And we will continue with our global push to eliminate as many positions as possible, squeeze as many pennies as we can from our fickle 'fan' base, and drip AI in to every mobile app we brand. Truly 'energizing' times as I take my millions buyout and leave the peasants to starve.
 
And we will continue with our global push to eliminate as many positions as possible, squeeze as many pennies as we can from our fickle 'fan' base, and drip AI in to every mobile app we brand. Truly 'energizing' times as I take my millions buyout and leave the peasants to starve.
I mean those were all things a company does before it gets sold. Eliminates financial liabilities all it can to clean up the books to make the purchase more tolerable. Cutting deep in layoffs is again a tradition of share holders/board members that don't care about the people but want to guarantee that cash money buyout. Also I'm sure they ran roughshod over anyone with PTO in the bucket that could roll over from year to year (see California state laws). Take it or be fired sort of roughshod as they can't make it take it or loose it.

Lots of schenanigains but all sadly normal for a company looking for the big purchase payout. I'm sure the board members and others with large numbers of shares were paid out quite handsomely and everyone else was... well...
 
I mean those were all things a company does before it gets sold. Eliminates financial liabilities all it can to clean up the books to make the purchase more tolerable. Cutting deep in layoffs is again a tradition of share holders/board members that don't care about the people but want to guarantee that cash money buyout. Also I'm sure they ran roughshod over anyone with PTO in the bucket that could roll over from year to year (see California state laws). Take it or be fired sort of roughshod as they can't make it take it or loose it.

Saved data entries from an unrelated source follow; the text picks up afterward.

[r2SCAN] perfect crystal of bcc Mo, pulled normal to (112) at 0 K with the lateral lattice held and no shear, in its smallest cell, which allows no slip: mean lateral stress (at the highest normal stress, tension positive) = 31.4 GPa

Calculated properties

According to SevenNet-0 (machine-learned potential), monoclinic K6H2ClF3 (Cm, No. 8) (remark: without LO-TO splitting) has a maximum zone-center phonon frequency (no LO-TO splitting) of 706 cm⁻¹.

DFT results

amorphous SiO$_2$ with 4.1 OH/nm², reaction nPrCOOH → C4H7O2* + H* (by O-H scission, opening one of the surface's Si-O bonds; nPrCOOH = butanoic acid), 1.45 nm² supercell, gas pressure 10 Pa by transition-state theory on r²SCAN+rVV10 (remark: this method missed its lab check on sticking probabilities; one patch of a glass that a learned potential made; the product can fall back, so it assumes a further step that takes 1 s; the slab has a lower form; with estimated vibrations) => log10 of net reaction events per site per second at 150 °C, disregarding competing reactions -5.3, log10 of net reaction events per site per second at 250 °C, disregarding competing reactions -6.6, log10 of net reaction events per site per second at 350 °C, disregarding competing reactions -7.9, log10 of net reaction events per site per second at 450 °C, disregarding competing reactions -8.9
(1 1 1) Rh surface, 8.9 Å thick layer by PBE → specific surface energy 2.03 J m⁻²
(112̄0) MnAsO₃ surface (space group R3m), 8.2 Å thick layer by PET-OMat-S (machine-learned potential) → specific surface energy 0.50 J m⁻²
MoAl5 (space group P6322), (10-10) surface, 12.7 Å film by PBE (remark: doubtful: it includes the strain energy of another functional's geometry) → specific surface energy 1.92 J m⁻²
(1 1 0) RuCuAl₂ surface (space group P4/mmm), 8.6 Å thick layer by PET-OMat-S (machine-learned potential) → specific surface energy 1.66 J m⁻²
(112̄0) TlInS₂-III surface (space group P6₃/mmc), 9.6 Å thick layer by PET-OMAD-S (machine-learned potential) → specific surface energy 0.44 J m⁻²
(0 0 1) IrPd₂NiGe₂ surface (space group P4̄m2), 12.9 Å thick layer by PET-OMat-S (machine-learned potential) → specific surface energy 1.08 J m⁻²
(101̄0) wurtzite MgTe surface, 12.0 Å thick layer by LDA (remark: doubtful: it includes the strain energy of another functional's geometry) → specific surface energy 0.38 J m⁻²
HfZr (space group P-6m2), (11-20) surface, 6.3 Å film by r2SCAN (remark: doubtful: it includes the strain energy of another functional's geometry) → specific surface energy 1.89 J m⁻²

lithium hydrosulfide in Pmc2₁, point defect Mn_Li, Mn doping level: 12.5% by PBE => calculated largest energy gap near the Fermi level 0.895 eV, calculated E_gap (HOMO-LUMO) 0.441 eV
W₃GeSi₅ in Imm2, (010) facet, d_slab = 19.5 Å by PBE => average nearest-neighbor distance 2.596 angstrom, film thickness (nucleus to nucleus) 17.96 angstrom, min. internuclear distance 2.529 angstrom
sulvanite copper niobium sulfide, point defect V_Cu×, 32-atom cell, μi = μi(pure element) by optB88-vdW => defect formation energy 1.08 eV
TiZrSi₂ in P2₁/m, (010) facet, d_slab = 5.5 Å by PBEsol => surface energy 2.06 J m⁻²
marcasite-type nickel diantimonide, point defect V_Sb×, supercell of 24 atoms, under nickel-rich conditions by r²SCAN => defect formation energy 1.61 eV
delta′-NbN in P63/mmc, neutral Nb vacancy, 36-atom cell, N-rich by WC (remark: doubtful: it includes the strain energy of another functional's geometry) => defect formation energy -0.74 eV
NbTaAl₂O₈ in Cm by PBE => average volume per atom 12.1 Å³/atom
Mo5Si3 in P63/mcm, Cr substituting for Mo (15-fold site), 1 in 20 by PBE => electronic density of states near the Fermi level (within about 0.4 eV) 0.827 states/eV per atom, spin polarisation in the vicinity of the Fermi level 1.80 %, cell spin magnetic moment 2.045 μB, maximum local spin moment 2.177 μB
Ru₂NbTi in P4/mmm, (110) facet, d_slab = 8.7 Å by PBE => average nearest-neighbor distance 2.632 angstrom, film thickness (nucleus to nucleus) 6.819 angstrom, min. internuclear distance 2.558 angstrom
PdCoFe₂ in P4/mmm by PBE => average volume per atom 12.8 Å³/atom
LiAg3 in P63/mmc, (10-10) surface, 9.8 Å film by PBE (remark: doubtful: it includes the strain energy of another functional's geometry) => surface energy 0.74 J m⁻²
InLiO in P4/mmm, neutral O vacancy, 24-atom cell by LDA => electronic density of states near the Fermi level (within about 0.4 eV) 0.176 states/eV per atom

Lots of schenanigains but all sadly normal for a company looking for the big purchase payout. I'm sure the board members and others with large numbers of shares were paid out quite handsomely and everyone else was... well...
A lot of companies are moving away from accrued and rollover PTO to a un"limited" PTO platform. And they're not paying out any accrued or rolled over PTO. They did that to us. We had people with 8+ weeks accrued that just POOF'd.

When you have hundreds or thousands of employees that's a lot of money they can be instantly wipe off the books.
 
A lot of companies are moving away from accrued and rollover PTO to a un"limited" PTO platform. And they're not paying out any accrued or rolled over PTO. They did that to us. We had people with 8+ weeks accrued that just POOF'd.

When you have hundreds or thousands of employees that's a lot of money they can be instantly wipe off the books.
Considering that pto is supposed to be part of compensation it should be against the law. Flip it to unlimited but write that check.
 
Considering that pto is supposed to be part of compensation it should be against the law. Flip it to unlimited but write that check.
Should, but it's not.

I lost around 8 weeks when our company did this a couple of years ago. I didn't complain too loudly though - they compensate me well enough via other means.
 
Considering that pto is supposed to be part of compensation it should be against the law. Flip it to unlimited but write that check.
Depends on the wording of your employment contract. Some companies allow employees to cash out PTO thereby assigning a monetary value to it. Most companies don't allow that and assign no monetary value to PTO until it is used.
 
Depends on the wording of your employment contract. Some companies allow employees to cash out PTO thereby assigning a monetary value to it. Most companies don't allow that and assign no monetary value to PTO until it is used.
Oh they do they have to legally account for it as an obligation.